Some 21st Century Infrastructure Concepts

If you are building a new town from the ground up, not burdened by sunk costs, a variety of infrastructure choices come into focus:

* In places that get cold in the winter, geothermal heat pumps and good insulation make the most sense relative to the alternatives. Conditioned on that choice, requiring electric stoves and ovens, and electric water heaters make sense, so that no natural gas infrastructure needs to be put in place. In places that don't get that cold and are arid, evaporative coolers and a different heating solution (such as a non-geothermal heat pump or electric heater) may make sense. Wood and natural gas stoves and fire places would probably be absent, or a rare and expensive luxury by permit.

* The town doesn't need landline telephone, cable, or Internet service. Provide free town-wide wireless high speed Internet access and a 5G cell phone network with good service everywhere instead.

* Power lines should be buried, so that they don't go down during storms. To make the electrical power system even more robust, houses and businesses should have standard battery backups.

* Roundabouts should be preferred to four way stops and traffic lights in the vast majority of case.
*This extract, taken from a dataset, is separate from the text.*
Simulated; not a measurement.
{"formula": "Fe4As5O13", "space_group": "P-1", "property": "Bader charges", "method": {"name": "r²SCAN+U (U = 2.5 eV on Fe), with Bader's analysis of the density", "program": "our DFT code", "known_error": "In our tests on over 100 crystals, our DFT code's and VASP's mean charges of an element differed by 0.01 e in the median, and by about 0.3 e at most, in perchlorates, where our DFT code's match a calculation with all the electrons."}, "notes": ["Sites are numbered by element in the order of the structure's list, and are given only where an element's atoms differ by 0.05 e or more.", "A Bader charge is not an oxidation state: in a salt it's usually smaller, and in an alloy it also counts how the atoms share the space.", "Our own script averages the atoms' charges, and gives any maximum of the density on a bond between two like atoms of a non-metal or metalloid to those atoms.", "The remaining notes are on the crystal's structure and ground state.", "In our tests on oxides, the gap in r²SCAN with a U missed measured ones by 0.5 eV on average, and was about as often too wide as too narrow.", "r²SCAN+U can choose the wrong magnetic order, or give one to a crystal that really has none."], "caution": "The crystal's structure or ground state is in some doubt; see the notes after the results.", "structure": {"cell": {"a": 9.02, "b": 9.176, "c": 9.186, "alpha": 94.14, "beta": 115.94, "gamma": 112.76}, "sites": [["Fe", "1a", 0, 0, 0], ["Fe", "1b", 0, 0, 0.5], ["Fe", "2i", 0.2669, 0.2016, 0.3827], ["Fe", "2i", 0.3494, 0.3835, 0.8035], ["Fe", "2i", 0.4688, 0.218, 0.106], ["As", "2i", 0.1007, 0.7962, 0.3008], ["As", "2i", 0.1609, 0.8379, 0.8317], ["As", "2i", 0.2138, 0.4303, 0.0968], ["As", "2i", 0.2962, 0.5506, 0.5399], ["As", "2i", 0.4681, 0.0964, 0.7383], ["O", "2i", 0.0052, 0.1493, 0.3546], ["O", "2i", 0.0186, 0.3665, 0.8914], ["O", "2i", 0.0936, 0.2059, 0.6855], ["O", "2i", 0.1399, 0.9697, 0.2219], ["O", "2i", 0.1435, 0.2388, 0.1479], ["O", "2i", 0.2186, 0.0207, 0.9709], ["O", "2i", 0.2632, 0.0658, 0.5514], ["O", "2i", 0.2923, 0.5656, 0.7341], ["O", "2i", 0.3658, 0.9177, 0.8006], ["O", "2i", 0.3724, 0.4105, 0.0378], ["O", "2i", 0.376, 0.3964, 0.5818], ["O", "2i", 0.4739, 0.2441, 0.8761], ["O", "2i", 0.4908, 0.2651, 0.3709]], "relaxed_in": "r²SCAN+U (U = 2.5 eV on Fe)", "starting_structure": "a measured one from the Crystallography Open Database"}, "values": {"mean_charges_e": {"Fe": 1.85, "As": 1.8, "O": -1.26}, "charges_of_unlike_sites_e": {"Fe1": 1.97, "Fe2": 1.97, "Fe3": 1.96, "Fe4": 1.95, "Fe5": 1.52, "As1": 1.82, "As2": 1.82, "As3": 1.82, "As4": 1.75, "As5": 1.8}, "mean_basin_volumes_Å3": {"Fe": 8.4, "As": 18.1, "O": 13.6}}, "ground_state": {"method": "r²SCAN+U", "program": "our DFT code", "energy_above_hull_meV_per_atom": 0, "magnetic_order": "ferrimagnetic", "kind_of_order_is_decided_in_this_method": false}, "notes_on_the_results": {"notes": ["The remaining notes are on the crystal's structure and ground state.", "The magnetic order is undecided, since the lowest states are too close to rank with confidence."]}, "run_times": {"this_property": ["Our DFT code, r²SCAN+U single point with Bader charges (44 atoms, 4×4×4 k-mesh, spin-polarised): 2.8 min on 16 vCPUs (AMD EPYC)."]}}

They reduce accidents, reduce accident severity, and don't require power to function.

* In arid areas, water hungry grass should be disfavored or banned in favor of Xeriscaping. And, golf courses should be omitted, or at least rationed and designed to be radically water thrifty. In addition to greatly reducing the dominant source of demand for municipal water, it would also greatly reduce the need for potentially health harming fertilizers and herbicides.
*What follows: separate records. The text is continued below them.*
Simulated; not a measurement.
{"formula": "La4RhGa3", "space_group": "Pmm2", "property": "magnetic moments under pressure", "method": {"name": "r²SCAN, from cells of slightly less and more volume with the shape and atoms relaxed, at 0 K", "program": "dft", "known_error": "In our tests of r²SCAN on three strongly magnetic metals, the net moment's fall with pressure was within 12% of the measured one in two of them, but three times too small in YFe₂, and in 29 crystals whose d ln m/d ln V was 1 or more, another meta-GGA found no magnetic order in half, and typically differed by a factor of two in the rest."}, "caution": "The crystal's structure or ground state is in some doubt; see the notes after the results.", "structure": {"cell": {"a": 4.281, "b": 4.544, "c": 10.98}, "sites": [["La", "1a", 0, 0, 0], ["La", "1b", 0, 0.5, 0.475], ["La", "1c", 0.5, 0, 0.7003], ["La", "1d", 0.5, 0.5, 0.2038], ["Rh", "1a", 0, 0, 0.2531], ["Ga", "1b", 0, 0.5, 0.7742], ["Ga", "1c", 0.5, 0, 0.4006], ["Ga", "1d", 0.5, 0.5, 0.9136]], "relaxed_in": "r²SCAN", "starting_structure": "a calculated one from the Alexandria database"}, "values": {"log_moment_slope_with_log_volume": 1.34, "hydrostatic_bulk_modulus_GPa": 56.3}, "ground_state": {"method": "r²SCAN", "program": "dft", "energy_above_hull_meV_per_atom": 30, "magnetic_order": "ferromagnetic", "kind_of_order_is_decided_in_this_method": false}, "notes_on_the_results": {"notes": ["With 2% less and more volume (steps of 0.02 in ln V), and the shape and atoms relaxed, in the same magnetic order, the pressure changes by +1.17 and −1.08 GPa, which is a bulk modulus of 56.3 GPa. Each 1% of volume changes a by 0.41%, b by 0.35% and c by 0.24%.", "The integral of the spin density's size, which is 0.07 μB per atom, changes by −2.90% when squeezed and by +2.45% when stretched, so d ln m/d ln V is 1.34. The net moment changes by −0.007 and +0.005 μB per formula unit.", "The remaining notes are on the crystal's structure and ground state.", "The magnetic order is undecided, since the lowest states are too close to rank with confidence. DFT often gives a metal weak moments that the real one lacks, so this one's may not be real."]}, "run_times": {"this_property": ["r²SCAN relaxation in a fixed cell, 6 runs (8 atoms, 432 k-points, spin-polarised): from 1.7 min (3 steps) to 2.5 min (4 steps) on 16 vCPUs (AMD EPYC), summing to 13 min."]}}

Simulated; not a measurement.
{"formula": "Sc5Si2Te2", "space_group": "Cmce", "property": "Bader charges", "method": {"name": "r²SCAN, with Bader's analysis of the density", "program": "our DFT code", "known_error": "In our tests on over 100 crystals, our DFT code's and VASP's mean charges of an element differed by 0.01 e in the median, and by about 0.3 e at most, in perchlorates, where our DFT code's match a calculation with all the electrons."}, "notes": ["Sites are numbered by element in the order of the structure's list, and are given only where an element's atoms differ by 0.05 e or more.", "A Bader charge is not an oxidation state: in a salt it's usually smaller, and in an alloy it also counts how the atoms share the space.", "Our own script averages the atoms' charges, and gives any maximum of the density on a bond between two like atoms of a non-metal or metalloid to those atoms.", "Electrons between the atoms, as in an electride, count as an atom's unless the density has a maximum there.", "The values leave out spin–orbit coupling.", "The remaining notes are on the crystal's structure and ground state.", "r²SCAN can give a metal moments that are too large, or that the real one lacks, and can choose the wrong order."], "values": {"mean_charges_e": {"Sc": 1.43, "Si": -2.06, "Te": -1.52}, "charges_of_unlike_sites_e": {"Sc1": 1.34, "Sc2": 1.45}, "mean_basin_volumes_Å3": {"Sc": 12.3, "Si": 28.4, "Te": 37.2}}, "structure": {"cell": {"a": 14.37, "b": 7.334, "c": 7.324}, "sites": [["Sc", "4a", 0, 0, 0], ["Sc", "16g", 0.1217, 0.1647, 0.3331], ["Si", "8f", 0, 0.1297, 0.6278], ["Te", "8d", 0.2063, 0, 0]], "relaxed_in": "r²SCAN", "starting_structure": "a calculated one from the Alexandria database"}, "ground_state": {"method": "r²SCAN", "program": "our DFT code", "energy_above_hull_meV_per_atom": 1, "magnetic_order": "ferromagnetic"}, "run_times": {"this_property": ["Our DFT code, r²SCAN single point with Bader charges (18 atoms, 256 k-points, spin-polarised): 65 s on 16 vCPUs (AMD EPYC)."]}}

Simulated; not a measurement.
{"formula": "C14H20N2O2S", "space_group": "P-1", "property": "Bader charges", "method": {"name": "r²SCAN+rVV10, with Bader's analysis of the density", "program": "our DFT code", "known_error": "In our tests on over 100 crystals, our DFT code's and VASP's mean charges of an element differed by 0.01 e in the median, and by about 0.3 e at most, in perchlorates, where our DFT code's match a calculation with all the electrons."}, "notes": ["Sites are numbered by element in the order of the structure's list, and are given only where an element's atoms differ by 0.05 e or more.", "A Bader charge is not an oxidation state: in a salt it's usually smaller, and in an alloy it also counts how the atoms share the space.", "Our own script averages the atoms' charges, and gives any maximum of the density on a bond between two like atoms of a non-metal or metalloid to those atoms.", "The remaining notes are on the crystal's structure and ground state.", "In a crystal of molecules, the gap in r²SCAN+rVV10 was typically 35 to 45% narrower than by G₀W₀ in our tests."], "values": {"mean_charges_e": {"C": 0.0, "H": 0.07, "O": -1.4, "N": -0.87, "S": 3.19}, "charges_of_unlike_sites_e": {"C1": -0.08, "C2": -0.05, "C3": 0.25, "C4": -0.03, "C5": -0.03, "C6": 0.0, "C7": -0.03, "C8": -0.04, "C9": 0.22, "C10": -0.21, "C11": -0.08, "C12": -0.04, "C13": 0.21, "C14": -0.07, "H1": 0.08, "H2": 0.07, "H3": 0.06, "H4": 0.04, "H5": 0.08, "H6": 0.04, "H7": 0.08, "H8": 0.05, "H9": 0.11, "H10": 0.03, "H11": 0.07, "H12": 0.07, "H13": 0.08, "H14": 0.09, "H15": 0.1, "H16": 0.05, "H17": 0.03, "H18": 0.08, "H19": 0.08, "H20": 0.06, "N1": -0.68, "N2": -1.06}, "mean_basin_volumes_Å3": {"C": 10.9, "H": 6.4, "O": 17.3, "N": 10.7, "S": 5.5}}, "structure": {"cell": {"a": 7.252, "b": 8.146, "c": 13.576, "alpha": 98.12, "beta": 96.54, "gamma": 114.66}, "sites": [["C", "2i", 0.035, 0.0737, 0.3493], ["C", "2i", 0.1364, 0.0564, 0.633], ["C", "2i", 0.1604, 0.2441, 0.6239], ["C", "2i", 0.217, 0.0111, 0.9432], ["C", "2i", 0.2342, 0.7216, 0.9756], ["C", "2i", 0.2425, 0.8933, 0.0137], ["C", "2i", 0.2525, 0.6086, 0.04], ["C", "2i", 0.2753, 0.9522, 0.1188], ["C", "2i", 0.2836, 0.3678, 0.8061], ["C", "2i", 0.2822, 0.6685, 0.1442], ["C", "2i", 0.2748, 0.6716, 0.5294], ["C", "2i", 0.2971, 0.8419, 0.1838], ["C", "2i", 0.3461, 0.5825, 0.6909], ["C", "2i", 0.3923, 0.6249, 0.5911], ["H", "2i", 0.0496, 0.2103, 0.3442], ["H", "2i", 0.0214, 0.2617, 0.6324], ["H", "2i", 0.073, 0.9341, 0.8876], ["H", "2i", 0.1676, 0.0481, 0.3391], ["H", "2i", 0.1326, 0.3658, 0.8072], ["H", "2i", 0.1339, 0.6731, 0.5484], ["H", "2i", 0.2027, 0.2754, 0.5518], ["H", "2i", 0.2061, 0.6741, 0.8941], ["H", "2i", 0.1985, 0.5798, 0.7022], ["H", "2i", 0.2163, 0.1357, 0.9847], ["H", "2i", 0.237, 0.4717, 0.0105], ["H", "2i", 0.2683, 0.0293, 0.623], ["H", "2i", 0.2794, 0.2368, 0.8166], ["H", "2i", 0.2798, 0.0846, 0.1488], ["H", "2i", 0.315, 0.7056, 0.458], ["H", "2i", 0.3232, 0.8878, 0.2653], ["H", "2i", 0.3439, 0.0517, 0.9014], ["H", "2i", 0.4022, 0.4817, 0.8631], ["H", "2i", 0.4692, 0.6804, 0.7529], ["H", "2i", 0.4684, 0.3787, 0.4288], ["O", "2i", 0.1126, 0.5113, 0.2816], ["O", "2i", 0.2561, 0.3501, 0.1667], ["N", "2i", 0.3344, 0.3953, 0.7042], ["N", "2i", 0.4804, 0.6207, 0.3162], ["S", "2i", 0.2801, 0.5211, 0.2293]], "relaxed_in": "r²SCAN+rVV10", "starting_structure": "a measured one from the Crystallography Open Database"}, "ground_state": {"method": "r²SCAN+rVV10", "program": "our DFT code", "energy_above_hull_meV_per_atom": 253, "magnetic_order": "none"}, "notes_on_the_results": {"notes": ["The basins leave out 4% of the cell, where the density is under 0.001 electrons per bohr³."]}, "run_times": {"this_property": ["Our DFT code, r²SCAN+rVV10 single point with Bader charges (78 atoms, 75 k-points): 30 s on 16 vCPUs (AMD EPYC)."]}}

* All vehicles and landscaping equipment should be electric. Houses and businesses should have car chargers as standard equipment. This way the town doesn't need a gas station for cars and trucks, although it might need one or two specialty gas stations for boats, aircraft, and equipment not available in electrical versions. This also means that the town doesn't need businesses that repair and maintain internal combustion engines. And, it dramatically reduces the number of hazard prone fossil fuel carrying trucks and trains and ships in the vicinity of the town.

* Electricity would be generated with solar power, wind, hydroelectric, tidal, geothermal, and/or nuclear power, but would be fossil fuel and combustion fuel (e.g. wood, incinerated trash, biodiesel, corn ethanol) free. 
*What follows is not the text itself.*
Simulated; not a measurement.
{"formula": "CoPt4Cu5", "space_group": "P-1", "property": "magnetic ground state among collinear orders", "method": {"name": "r²SCAN", "program": "dft", "known_error": "On metals of V to Ni other than oxides and halides in our tests, it told rightly whether a magnet has a net moment or is an antiferromagnet in 82 of 96, made strong magnets' net moments 14% too large on average, and gave moments to 13 of 22 that have no magnetic order. Its competing phases and elements may have used any of our builds. Put on one zero, their energies agreed within 0.13 meV per atom in nine of ten, but about one magnetic run in fifty ended in another state."}, "notes": ["The moments are spins alone, and a site's is that within a sphere whose radius is about 0.4 of its atom's shortest bond.", "A label such as Pt1 counts that element's sites, in the structure's order.", "The values with spin–orbit coupling rest on a further run, with no atom moved and the spins started along c. All the others leave it out.", "Moments that are too large can reverse the polarisation's sign, as they do in iron.", "r²SCAN puts the magnetic metals Cr, Fe and Co too low in energy beside many of their compounds, so one that has been made can seem unstable, most of all where that element is among its competing phases.", "In our tests r²SCAN made most magnetic metals' net moments too large, a few by over half. A weak moment can be several times too large, and even a large one may not be real."], "caution": "Some of these results are doubtful; see the notes after them.", "structure": {"cell": {"a": 4.466, "b": 5.244, "c": 6.088, "alpha": 76.49, "beta": 74.01, "gamma": 77.46}, "sites": [["Co", "1a", 0, 0, 0], ["Pt", "2i", 0.1892, 0.2982, 0.6075], ["Pt", "2i", 0.3934, 0.1035, 0.1972], ["Cu", "1c", 0, 0.5, 0], ["Cu", "2i", 0.2057, 0.7921, 0.6044], ["Cu", "2i", 0.4069, 0.5947, 0.1973]], "relaxed_in": "r²SCAN", "starting_structure": "a calculated one from the Alexandria database"}, "values": {"magnetic_order": "ferromagnetic", "kind_of_order_is_decided_in_this_method": true, "net_moment_μB_per_formula_unit": 2.82, "magnetisation_T": 0.25, "site_moments_μB": {"Co": 2.27, "Pt1": 0.13, "Pt2": 0.15}, "spin_polarisation_at_fermi_level_percent": -29, "with_spin_orbit": {"sizes_of_spin_moments_μB": {"Co": 2.25}, "net_spin_moment_μB_per_formula_unit": 2.75}, "without_it_on_the_same_k_points": {"sizes_of_spin_moments_μB": {"Co": 2.27}, "net_spin_moment_μB_per_formula_unit": 2.79}, "list_of_orders": [{"order": "parallel spins", "energy_meV_per_magnetic_atom": 0}, {"order": "spins opposed in none of the Co–Co pairs at 4.47 Å, all at 5.24 Å and all at 6.09 Å", "energy_meV_per_magnetic_atom": 5.1}, {"order": "spins opposed in none of the Co–Co pairs at 4.47 Å, all at 5.24 Å and none at 6.09 Å", "energy_meV_per_magnetic_atom": 11.0}, {"order": "spins opposed in none of the Co–Co pairs at 4.47 Å, all at 5.24 Å and half at 6.09 Å", "energy_meV_per_magnetic_atom": 11.9}, {"order": "spins opposed in all of the Co–Co pairs at 4.47 Å, all at 5.24 Å and all at 6.09 Å", "energy_meV_per_magnetic_atom": 35}]}, "ground_state": {"method": "r²SCAN", "program": "dft", "energy_above_hull_meV_per_atom": 28}, "notes_on_the_results": {"notes": ["By their coarse meshes of k-points, the list's energies can be several meV off.", "The polarisation is averaged over about 0.1 eV, and is negative since it favours the minority spin.", "This is the lowest state found from ten collinear starts. The list's distances and energies, per Co, are from rougher runs with fewer k-points, on the structure relaxed from parallel spins. With the two compared states relaxed and with the full k-points, the best other state lies 7.7 meV per Co higher. The list leaves out further states, from +25 up."]}}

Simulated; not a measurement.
{"formula": "Mg2Pb", "space_group": "Fm-3m", "property": "sound speeds, the Debye temperature, and rough estimates of the thermal conductivity", "method": {"name": "Christoffel's equation for sound, starting from the crystal as relaxed in revPBE+D3", "program": "dft", "run_in": "revPBE+D3", "by_quantity": ["Debye temperature, longitudinal speed of sound, transverse speed of sound: revPBE+D3, from the elastic constants"], "in_general": "The elastic constants, from strained cells in the ground state's own method, give the speeds and the Debye temperature. Cahill's model gives the conductivity of a glass, and Slack's formula a rough one for the crystal, with no scattering calculated and the anharmonicity guessed from Poisson's ratio. In our test on 51 measured crystals, with r²SCAN's elastic constants, Slack's was typically off by a factor of 2.6, either way. The ground state's own program gives the stresses. Our own scripts fit the elastic constants to them, and apply the published formulas."}, "values": {"longitudinal_sound_speed_of_a_polycrystal_in_km/s": 3.78, "shear_sound_speed_of_a_polycrystal_in_km/s": 2.24, "Debye_mean_of_the_sound_speeds_in_km/s": 2.47, "highest_sound_speed_in_any_direction_in_km/s": 3.9, "lowest_sound_speed_in_any_direction_in_km/s": 2.03, "acoustic_impedance_of_a_polycrystal_in_MRayl": 20.8, "Debye_temperature_from_the_elastic_constants_in_K": 249, "least_lattice_thermal_conductivity_at_300_K_by_Cahill's_model_in_W/(m_K)": 0.51, "lattice_thermal_conductivity_at_300_K_by_Slack's_formula_in_W/(m_K)": null}, "structure": {"cell": {"a": 6.757}, "sites": [["Mg", "8c", 0.25, 0.25, 0.25], ["Pb", "4a", 0, 0, 0]], "relaxed_in": "revPBE+D3", "starting_structure": "a measured one from the Crystallography Open Database"}, "notes_on_the_results": {"notes": ["Sound, from the elastic constants by the DFT code's revPBE+D3: in a polycrystal 3.78 km/s lengthwise and 2.24 in shear, from a bulk modulus of 42.1 GPa, a shear modulus of 27.6 GPa and a density of 5.51 g/cm³. Its acoustic impedance is 20.8 MRayl.", "The three waves' speeds in km/s are 3.62, 2.39 and 2.39 along a. Over all directions they range from 2.03 to 3.90.", "Debye temperature: 249 K, from a mean speed of 2.47 km/s, which is over the single crystal's directions and weights the slowest waves most.", "Cahill's model gives 0.51 W/(m K) at 300 K for the conductivity that its lattice would have as a glass, which is roughly the least that it could have.", "In revPBE+D3 it is a metal, whose electrons carry and scatter heat, so Slack's estimate is left out."]}, "run_times": {"this_calculation": ["revPBE+D3 relaxation in a fixed cell for the elastic constants, 2 runs (3 atoms, 16×16×16 k-mesh, 3 steps): 24 to 26 s each on 16 vCPUs (Intel Xeon)."]}}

* Homes and businesses would routinely have solar panels on them with net metering. Parking lots would routinely have car port style covers with solar panels on them with net metering, which would also greatly reduce the need to clear snow in parking lots.

* Street lights would be LED and have light pollution reducing designs.

* Appliances and light fixtures would be energy efficient.

* Land use would be reasonable dense and mixed use to facilitate shorter travel distances, with transportation routes sensitive to walkability and bicycle friendliness.

* Very cost housing, like dorms and single occupancy hotels without baths in individual units, accessory dwelling units, very small apartments, multi-family shared uses of single family homes, boarding houses, and tiny house/RV/van/tent camps with bath houses would be legal to minimize the income needed to avoid homelessness.

* There would an electric powered high speed rail connection to the nearest major city and major airport.

* All rail lines would be designed to eliminate all rail crossings from roads, reducing accidents and allowing for higher speed rail traffic. They would also be fenced to keep out people and animals, with animal and/or pedestrian bridges/tunnels installed at regular intervals.

4 comments:

Dave Barnes said...

No electrical wires. CF. Nikola Tesla

andrew said...

Not ready for prime time.

Kevin Dickson said...

Portland Oregon has legalized RVs as ADUs.
That approach is about 10 times cheaper than how we add dwelling units here in Denver.

andrew said...

Good to know. Do you have any links to information on that?